WORK TO COMPLETE
According to the passage on Ruby Rose's career, which character did Rose play in xXx: Return of Xander Cage?
*** Opening of PASSAGE SHOWN ***
Ruby Rose is an enigma—but not in that sexy, mysterious, bad boy in a worn leather jacket type of way. She’s certainly mysterious, but mostly because every turn in her career has me asking, “Wait, what?” Rose is versatile, I guess, if her acting choices are any indication. The Australian actress has tackled many mediums, including TV, film, and music videos, and her career has spanned numerous genres, from thrillers to musicals to superhero dramas. As the 32-year old gears up for her leading role as the lesbian titular character in The CW’s Batwoman, she has me reminiscing on that infamous Cher tweet, in which the singer wrote: “Whats going on with mycareer.” Instead, I’m wondering: What’s going on with Ruby Rose’scareer?

This week, the first picture of Rose as Batwoman was revealed. The role marks her first return to TV in a recurring role since 2015, when the actress exploded on to America’s radar as Stella in Orange is the New Black. As the queer inmate dripping with lesbian sex appeal, she notoriously swept “straight” women off their Jason Derulo-loving feet. Before appearing in the popular Netflix series, Rose had nabbed scant roles in TV and film, but was a well-known model in her native country of Australia.

But after OITNB, her career took a dark turn.

Well, not a dark turn, as I’m sure she’s comfortable financially, but a strange one, nonetheless. Rose appeared first in the Resident Evil series as Abigail in The Final Chapter. She then continued down a rabbit hole of campy action thrillers that look like The Rock or Vin Diesel should be starring in them — actually, Vin Diesel did star in one of them. In 2017, she played the role of Adele Wolff in Vin Diesel’s xXx: Return of Xander Cage. That same year, things really went off the rails: she appeared in another action movie, John Wick: Chapter 2, and then — wait for it — took a musical role in Pitch Perfect 3. Aca-what the fuck?
*** Close of PASSAGE SHOWN ***
*** Opening of LISTED RECORDS ***
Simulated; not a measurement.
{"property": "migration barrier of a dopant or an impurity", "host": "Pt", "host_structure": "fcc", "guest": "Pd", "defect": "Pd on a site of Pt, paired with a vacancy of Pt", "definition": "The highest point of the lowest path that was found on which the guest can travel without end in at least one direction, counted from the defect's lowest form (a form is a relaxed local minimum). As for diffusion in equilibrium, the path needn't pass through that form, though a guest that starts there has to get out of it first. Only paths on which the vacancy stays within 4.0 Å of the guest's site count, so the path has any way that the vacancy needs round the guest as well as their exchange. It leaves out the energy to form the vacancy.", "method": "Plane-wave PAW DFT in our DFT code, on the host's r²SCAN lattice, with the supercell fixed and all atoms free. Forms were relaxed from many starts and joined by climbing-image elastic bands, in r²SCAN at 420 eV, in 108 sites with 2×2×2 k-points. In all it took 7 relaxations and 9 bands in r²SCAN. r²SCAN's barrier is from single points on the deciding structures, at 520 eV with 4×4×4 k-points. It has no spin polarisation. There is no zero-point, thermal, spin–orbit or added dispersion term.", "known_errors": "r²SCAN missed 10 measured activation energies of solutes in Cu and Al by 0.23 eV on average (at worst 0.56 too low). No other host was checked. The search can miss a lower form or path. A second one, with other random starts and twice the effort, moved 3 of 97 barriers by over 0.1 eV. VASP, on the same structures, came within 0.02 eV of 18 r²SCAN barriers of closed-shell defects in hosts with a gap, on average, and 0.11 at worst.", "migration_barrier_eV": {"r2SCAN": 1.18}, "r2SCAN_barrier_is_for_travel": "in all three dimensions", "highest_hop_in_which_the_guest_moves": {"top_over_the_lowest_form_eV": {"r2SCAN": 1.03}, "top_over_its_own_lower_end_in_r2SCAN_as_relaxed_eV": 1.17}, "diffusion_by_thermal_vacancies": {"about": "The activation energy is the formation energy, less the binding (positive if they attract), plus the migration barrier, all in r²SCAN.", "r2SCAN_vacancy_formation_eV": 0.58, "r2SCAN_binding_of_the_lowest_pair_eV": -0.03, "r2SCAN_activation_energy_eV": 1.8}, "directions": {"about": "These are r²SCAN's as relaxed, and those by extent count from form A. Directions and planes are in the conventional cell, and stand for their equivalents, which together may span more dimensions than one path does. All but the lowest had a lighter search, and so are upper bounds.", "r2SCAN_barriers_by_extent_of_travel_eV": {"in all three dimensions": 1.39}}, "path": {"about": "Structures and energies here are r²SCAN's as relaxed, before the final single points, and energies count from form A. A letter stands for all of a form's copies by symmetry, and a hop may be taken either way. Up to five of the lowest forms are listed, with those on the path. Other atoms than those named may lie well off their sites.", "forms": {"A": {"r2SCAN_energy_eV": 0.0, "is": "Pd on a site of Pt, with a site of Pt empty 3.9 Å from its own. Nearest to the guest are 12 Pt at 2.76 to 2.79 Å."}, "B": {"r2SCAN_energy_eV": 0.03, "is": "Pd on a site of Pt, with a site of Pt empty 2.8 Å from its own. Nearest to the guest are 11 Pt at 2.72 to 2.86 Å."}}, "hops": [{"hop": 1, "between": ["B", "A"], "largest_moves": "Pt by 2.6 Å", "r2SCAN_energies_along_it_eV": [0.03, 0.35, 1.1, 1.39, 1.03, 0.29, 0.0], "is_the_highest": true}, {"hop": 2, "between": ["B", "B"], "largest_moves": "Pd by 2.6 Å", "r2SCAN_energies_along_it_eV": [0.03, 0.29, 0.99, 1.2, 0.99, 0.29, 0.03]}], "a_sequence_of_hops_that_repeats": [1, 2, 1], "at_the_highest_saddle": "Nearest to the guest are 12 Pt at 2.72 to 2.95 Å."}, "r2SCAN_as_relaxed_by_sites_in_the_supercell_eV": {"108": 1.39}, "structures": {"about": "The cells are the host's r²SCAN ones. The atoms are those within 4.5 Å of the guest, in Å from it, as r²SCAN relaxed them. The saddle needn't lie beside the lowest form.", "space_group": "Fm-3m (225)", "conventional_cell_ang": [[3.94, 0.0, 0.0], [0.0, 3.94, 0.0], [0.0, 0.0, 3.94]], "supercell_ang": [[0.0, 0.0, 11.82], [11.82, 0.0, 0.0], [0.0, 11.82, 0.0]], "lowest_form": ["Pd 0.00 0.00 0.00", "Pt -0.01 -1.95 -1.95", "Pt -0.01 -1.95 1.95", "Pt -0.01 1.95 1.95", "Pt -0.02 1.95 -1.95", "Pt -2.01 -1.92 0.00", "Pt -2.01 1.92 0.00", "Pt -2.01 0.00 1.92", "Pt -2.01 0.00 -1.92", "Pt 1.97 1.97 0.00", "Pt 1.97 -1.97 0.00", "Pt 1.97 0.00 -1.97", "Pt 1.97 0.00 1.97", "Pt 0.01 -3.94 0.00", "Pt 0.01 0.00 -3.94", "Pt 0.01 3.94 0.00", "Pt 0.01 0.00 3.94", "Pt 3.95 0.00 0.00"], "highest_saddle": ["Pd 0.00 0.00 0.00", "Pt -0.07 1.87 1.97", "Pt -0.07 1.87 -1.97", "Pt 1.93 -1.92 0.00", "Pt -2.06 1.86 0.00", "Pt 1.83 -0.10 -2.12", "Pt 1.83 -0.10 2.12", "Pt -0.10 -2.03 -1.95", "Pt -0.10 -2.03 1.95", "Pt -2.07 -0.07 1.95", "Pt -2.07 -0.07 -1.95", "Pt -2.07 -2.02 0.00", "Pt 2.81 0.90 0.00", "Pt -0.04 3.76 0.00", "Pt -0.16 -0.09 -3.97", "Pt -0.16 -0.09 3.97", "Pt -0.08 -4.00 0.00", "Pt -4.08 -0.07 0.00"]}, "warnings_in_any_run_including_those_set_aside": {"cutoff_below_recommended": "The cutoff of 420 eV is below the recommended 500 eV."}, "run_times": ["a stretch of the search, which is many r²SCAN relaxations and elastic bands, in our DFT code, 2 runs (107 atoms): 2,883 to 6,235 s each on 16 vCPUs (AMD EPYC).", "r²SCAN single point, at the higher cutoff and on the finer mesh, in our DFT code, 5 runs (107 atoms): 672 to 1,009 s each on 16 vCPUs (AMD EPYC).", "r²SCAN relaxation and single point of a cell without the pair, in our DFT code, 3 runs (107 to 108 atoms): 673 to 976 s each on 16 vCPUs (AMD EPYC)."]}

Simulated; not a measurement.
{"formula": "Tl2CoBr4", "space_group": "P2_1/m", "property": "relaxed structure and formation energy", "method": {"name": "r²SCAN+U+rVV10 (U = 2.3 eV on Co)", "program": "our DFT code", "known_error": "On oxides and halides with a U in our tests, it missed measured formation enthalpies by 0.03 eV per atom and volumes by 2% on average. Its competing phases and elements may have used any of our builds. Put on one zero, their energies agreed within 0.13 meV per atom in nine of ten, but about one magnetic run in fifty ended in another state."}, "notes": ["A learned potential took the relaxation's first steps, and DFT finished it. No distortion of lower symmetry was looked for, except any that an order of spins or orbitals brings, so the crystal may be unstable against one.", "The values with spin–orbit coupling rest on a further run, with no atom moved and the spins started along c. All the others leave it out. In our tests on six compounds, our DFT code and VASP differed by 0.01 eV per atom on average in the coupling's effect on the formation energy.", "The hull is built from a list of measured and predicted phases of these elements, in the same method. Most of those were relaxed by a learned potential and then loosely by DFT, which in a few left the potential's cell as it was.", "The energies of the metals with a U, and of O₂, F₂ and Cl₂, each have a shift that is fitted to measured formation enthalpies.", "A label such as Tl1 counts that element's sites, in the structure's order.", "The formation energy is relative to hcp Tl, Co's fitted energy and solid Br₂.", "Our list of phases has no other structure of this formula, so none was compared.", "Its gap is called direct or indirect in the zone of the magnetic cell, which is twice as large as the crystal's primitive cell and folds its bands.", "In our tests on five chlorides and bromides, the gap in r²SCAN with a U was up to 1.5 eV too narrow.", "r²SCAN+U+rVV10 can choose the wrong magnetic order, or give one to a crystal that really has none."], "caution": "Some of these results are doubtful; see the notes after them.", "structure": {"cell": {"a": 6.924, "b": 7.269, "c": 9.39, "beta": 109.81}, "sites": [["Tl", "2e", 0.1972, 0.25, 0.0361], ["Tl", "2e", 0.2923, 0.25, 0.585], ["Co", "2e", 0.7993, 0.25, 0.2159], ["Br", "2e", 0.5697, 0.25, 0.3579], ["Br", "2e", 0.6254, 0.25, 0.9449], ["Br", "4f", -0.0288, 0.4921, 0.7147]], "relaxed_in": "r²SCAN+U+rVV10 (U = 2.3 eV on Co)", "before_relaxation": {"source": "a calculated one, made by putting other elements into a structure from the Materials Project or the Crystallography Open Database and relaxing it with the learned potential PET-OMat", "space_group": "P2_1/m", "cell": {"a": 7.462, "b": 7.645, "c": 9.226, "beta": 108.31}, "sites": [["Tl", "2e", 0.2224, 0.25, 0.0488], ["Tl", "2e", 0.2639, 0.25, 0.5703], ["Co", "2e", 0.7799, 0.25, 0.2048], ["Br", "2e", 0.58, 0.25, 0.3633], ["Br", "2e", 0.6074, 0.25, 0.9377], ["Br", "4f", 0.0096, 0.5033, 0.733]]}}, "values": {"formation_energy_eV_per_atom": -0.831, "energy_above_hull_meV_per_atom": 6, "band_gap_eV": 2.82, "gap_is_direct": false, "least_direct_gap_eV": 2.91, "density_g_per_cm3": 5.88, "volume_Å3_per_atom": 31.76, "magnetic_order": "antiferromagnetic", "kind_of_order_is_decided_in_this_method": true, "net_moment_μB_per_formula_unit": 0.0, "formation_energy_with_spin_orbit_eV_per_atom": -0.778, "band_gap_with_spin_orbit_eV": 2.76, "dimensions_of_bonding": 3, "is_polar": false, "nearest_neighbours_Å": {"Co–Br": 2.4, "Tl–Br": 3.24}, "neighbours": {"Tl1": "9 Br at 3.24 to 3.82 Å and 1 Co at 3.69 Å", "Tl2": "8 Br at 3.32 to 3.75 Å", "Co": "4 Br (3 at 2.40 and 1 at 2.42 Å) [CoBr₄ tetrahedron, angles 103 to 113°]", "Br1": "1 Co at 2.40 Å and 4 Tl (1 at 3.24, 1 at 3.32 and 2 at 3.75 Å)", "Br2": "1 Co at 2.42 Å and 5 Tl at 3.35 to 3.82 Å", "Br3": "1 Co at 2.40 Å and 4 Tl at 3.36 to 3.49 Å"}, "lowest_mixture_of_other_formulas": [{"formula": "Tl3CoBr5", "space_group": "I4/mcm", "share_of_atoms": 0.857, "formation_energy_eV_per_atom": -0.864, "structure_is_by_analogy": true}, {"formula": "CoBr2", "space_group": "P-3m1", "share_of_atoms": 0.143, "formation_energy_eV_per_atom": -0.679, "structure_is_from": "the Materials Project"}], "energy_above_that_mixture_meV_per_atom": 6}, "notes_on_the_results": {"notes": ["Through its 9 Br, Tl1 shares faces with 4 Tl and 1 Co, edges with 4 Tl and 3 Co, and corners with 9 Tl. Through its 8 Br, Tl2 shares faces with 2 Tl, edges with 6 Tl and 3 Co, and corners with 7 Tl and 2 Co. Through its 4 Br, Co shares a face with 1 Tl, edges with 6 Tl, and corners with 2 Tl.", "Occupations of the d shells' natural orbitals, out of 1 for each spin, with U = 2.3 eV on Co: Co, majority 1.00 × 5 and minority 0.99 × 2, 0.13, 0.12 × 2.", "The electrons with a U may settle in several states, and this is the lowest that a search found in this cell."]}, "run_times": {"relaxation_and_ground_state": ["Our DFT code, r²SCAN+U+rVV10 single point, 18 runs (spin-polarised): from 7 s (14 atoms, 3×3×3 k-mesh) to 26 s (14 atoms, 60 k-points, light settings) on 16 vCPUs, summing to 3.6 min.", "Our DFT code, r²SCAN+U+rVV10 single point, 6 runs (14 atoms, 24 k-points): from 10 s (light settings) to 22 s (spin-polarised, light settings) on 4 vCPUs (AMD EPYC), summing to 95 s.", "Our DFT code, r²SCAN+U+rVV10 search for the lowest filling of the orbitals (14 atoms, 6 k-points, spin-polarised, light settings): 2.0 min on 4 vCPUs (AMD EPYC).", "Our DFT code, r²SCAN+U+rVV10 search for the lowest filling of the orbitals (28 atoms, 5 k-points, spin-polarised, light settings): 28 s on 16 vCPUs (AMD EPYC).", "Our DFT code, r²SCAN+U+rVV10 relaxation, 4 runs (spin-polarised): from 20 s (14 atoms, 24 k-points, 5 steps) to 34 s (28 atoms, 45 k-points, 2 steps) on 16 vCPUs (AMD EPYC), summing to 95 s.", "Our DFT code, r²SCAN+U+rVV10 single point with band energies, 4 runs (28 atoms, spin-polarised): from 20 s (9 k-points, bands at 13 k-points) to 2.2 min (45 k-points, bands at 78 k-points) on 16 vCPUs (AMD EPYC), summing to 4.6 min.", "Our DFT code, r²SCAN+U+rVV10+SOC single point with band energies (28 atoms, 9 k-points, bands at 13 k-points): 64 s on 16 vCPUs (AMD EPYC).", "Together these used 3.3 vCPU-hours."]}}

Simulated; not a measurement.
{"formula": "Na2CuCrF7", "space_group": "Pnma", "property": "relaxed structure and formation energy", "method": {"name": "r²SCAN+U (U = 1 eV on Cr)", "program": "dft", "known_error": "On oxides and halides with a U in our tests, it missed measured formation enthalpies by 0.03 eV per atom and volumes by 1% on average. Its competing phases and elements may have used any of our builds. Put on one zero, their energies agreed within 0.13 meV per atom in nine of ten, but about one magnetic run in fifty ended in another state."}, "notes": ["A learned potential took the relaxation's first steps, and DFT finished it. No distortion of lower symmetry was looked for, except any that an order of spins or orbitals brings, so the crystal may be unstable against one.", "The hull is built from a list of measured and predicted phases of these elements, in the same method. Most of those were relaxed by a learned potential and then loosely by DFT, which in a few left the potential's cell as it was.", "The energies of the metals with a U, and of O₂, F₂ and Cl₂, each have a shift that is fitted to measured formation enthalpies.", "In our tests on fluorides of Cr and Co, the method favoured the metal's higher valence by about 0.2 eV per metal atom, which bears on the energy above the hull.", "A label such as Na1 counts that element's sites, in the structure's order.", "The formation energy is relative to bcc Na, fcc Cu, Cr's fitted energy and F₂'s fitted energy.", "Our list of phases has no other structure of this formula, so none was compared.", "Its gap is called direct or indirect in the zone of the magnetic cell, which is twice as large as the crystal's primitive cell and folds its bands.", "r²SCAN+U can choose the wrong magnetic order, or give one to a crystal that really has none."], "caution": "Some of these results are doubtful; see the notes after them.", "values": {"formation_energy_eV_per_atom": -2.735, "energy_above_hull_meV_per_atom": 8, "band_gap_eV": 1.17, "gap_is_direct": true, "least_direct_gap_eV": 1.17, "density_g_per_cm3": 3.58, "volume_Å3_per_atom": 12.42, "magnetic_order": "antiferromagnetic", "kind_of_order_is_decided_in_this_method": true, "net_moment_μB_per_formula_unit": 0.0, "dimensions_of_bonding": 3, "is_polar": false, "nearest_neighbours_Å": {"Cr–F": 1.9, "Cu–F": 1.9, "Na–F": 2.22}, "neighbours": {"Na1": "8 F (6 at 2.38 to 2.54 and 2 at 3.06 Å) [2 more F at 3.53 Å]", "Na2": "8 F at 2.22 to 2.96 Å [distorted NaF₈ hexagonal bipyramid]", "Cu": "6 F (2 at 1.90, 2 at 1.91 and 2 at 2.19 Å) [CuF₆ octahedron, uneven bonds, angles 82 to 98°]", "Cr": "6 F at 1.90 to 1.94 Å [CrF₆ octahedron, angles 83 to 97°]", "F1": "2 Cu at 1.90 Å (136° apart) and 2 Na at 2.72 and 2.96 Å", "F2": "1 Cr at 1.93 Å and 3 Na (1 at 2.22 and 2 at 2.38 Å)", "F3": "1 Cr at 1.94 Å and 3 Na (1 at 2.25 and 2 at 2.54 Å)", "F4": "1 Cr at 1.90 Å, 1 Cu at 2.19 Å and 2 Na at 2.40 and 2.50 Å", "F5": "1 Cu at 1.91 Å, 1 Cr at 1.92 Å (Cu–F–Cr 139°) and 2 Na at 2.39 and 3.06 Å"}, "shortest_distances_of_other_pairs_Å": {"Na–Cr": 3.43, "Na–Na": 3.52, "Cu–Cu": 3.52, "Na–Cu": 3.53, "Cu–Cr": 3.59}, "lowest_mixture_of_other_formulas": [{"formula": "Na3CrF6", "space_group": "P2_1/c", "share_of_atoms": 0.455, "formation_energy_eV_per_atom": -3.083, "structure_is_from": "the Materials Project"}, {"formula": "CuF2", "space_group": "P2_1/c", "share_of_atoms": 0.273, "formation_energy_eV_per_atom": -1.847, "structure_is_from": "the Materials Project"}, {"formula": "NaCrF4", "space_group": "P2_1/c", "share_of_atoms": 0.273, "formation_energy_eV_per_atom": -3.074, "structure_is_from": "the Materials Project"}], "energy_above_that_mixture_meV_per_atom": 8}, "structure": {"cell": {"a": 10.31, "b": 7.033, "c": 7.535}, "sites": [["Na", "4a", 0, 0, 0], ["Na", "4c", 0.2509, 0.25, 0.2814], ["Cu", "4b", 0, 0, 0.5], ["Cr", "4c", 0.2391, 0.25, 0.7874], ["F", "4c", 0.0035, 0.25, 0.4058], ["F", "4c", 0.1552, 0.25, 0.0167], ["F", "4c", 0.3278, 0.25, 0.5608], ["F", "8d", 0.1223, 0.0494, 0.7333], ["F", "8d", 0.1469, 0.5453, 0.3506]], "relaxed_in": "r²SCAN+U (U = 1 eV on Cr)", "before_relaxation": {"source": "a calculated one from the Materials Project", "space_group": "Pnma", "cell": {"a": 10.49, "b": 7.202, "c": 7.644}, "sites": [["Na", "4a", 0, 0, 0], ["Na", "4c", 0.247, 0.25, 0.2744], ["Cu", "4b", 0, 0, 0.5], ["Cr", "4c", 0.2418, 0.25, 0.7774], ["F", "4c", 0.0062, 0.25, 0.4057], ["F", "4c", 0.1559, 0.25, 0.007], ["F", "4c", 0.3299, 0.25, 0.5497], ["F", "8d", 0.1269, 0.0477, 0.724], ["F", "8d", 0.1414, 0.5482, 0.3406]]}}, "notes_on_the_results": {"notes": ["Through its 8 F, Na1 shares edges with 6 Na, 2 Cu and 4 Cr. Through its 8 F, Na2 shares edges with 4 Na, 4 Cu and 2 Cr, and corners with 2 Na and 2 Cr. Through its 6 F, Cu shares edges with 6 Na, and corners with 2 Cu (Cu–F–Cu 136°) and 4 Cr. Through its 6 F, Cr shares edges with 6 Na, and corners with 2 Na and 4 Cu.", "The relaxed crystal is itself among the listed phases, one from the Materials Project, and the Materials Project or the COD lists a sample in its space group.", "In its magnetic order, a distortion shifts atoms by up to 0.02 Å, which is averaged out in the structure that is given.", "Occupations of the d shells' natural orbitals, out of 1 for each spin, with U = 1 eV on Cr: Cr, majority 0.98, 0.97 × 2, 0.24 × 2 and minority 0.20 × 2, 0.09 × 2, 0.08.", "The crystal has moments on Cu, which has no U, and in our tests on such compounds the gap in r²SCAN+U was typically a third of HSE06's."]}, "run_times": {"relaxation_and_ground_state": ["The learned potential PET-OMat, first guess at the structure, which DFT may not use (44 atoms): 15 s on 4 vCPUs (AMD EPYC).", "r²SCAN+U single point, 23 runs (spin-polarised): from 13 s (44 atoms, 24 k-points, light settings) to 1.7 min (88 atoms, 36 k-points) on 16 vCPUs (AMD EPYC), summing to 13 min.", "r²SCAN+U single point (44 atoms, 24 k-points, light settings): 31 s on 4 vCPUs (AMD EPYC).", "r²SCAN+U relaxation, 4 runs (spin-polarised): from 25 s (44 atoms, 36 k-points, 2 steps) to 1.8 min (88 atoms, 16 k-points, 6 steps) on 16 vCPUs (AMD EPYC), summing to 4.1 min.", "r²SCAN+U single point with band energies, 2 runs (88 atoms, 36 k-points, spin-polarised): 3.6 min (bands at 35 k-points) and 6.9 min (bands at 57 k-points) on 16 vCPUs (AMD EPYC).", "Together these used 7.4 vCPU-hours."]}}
*** Close of LISTED RECORDS ***
ANSWER FOR THIS EXERCISE
Adele Wolff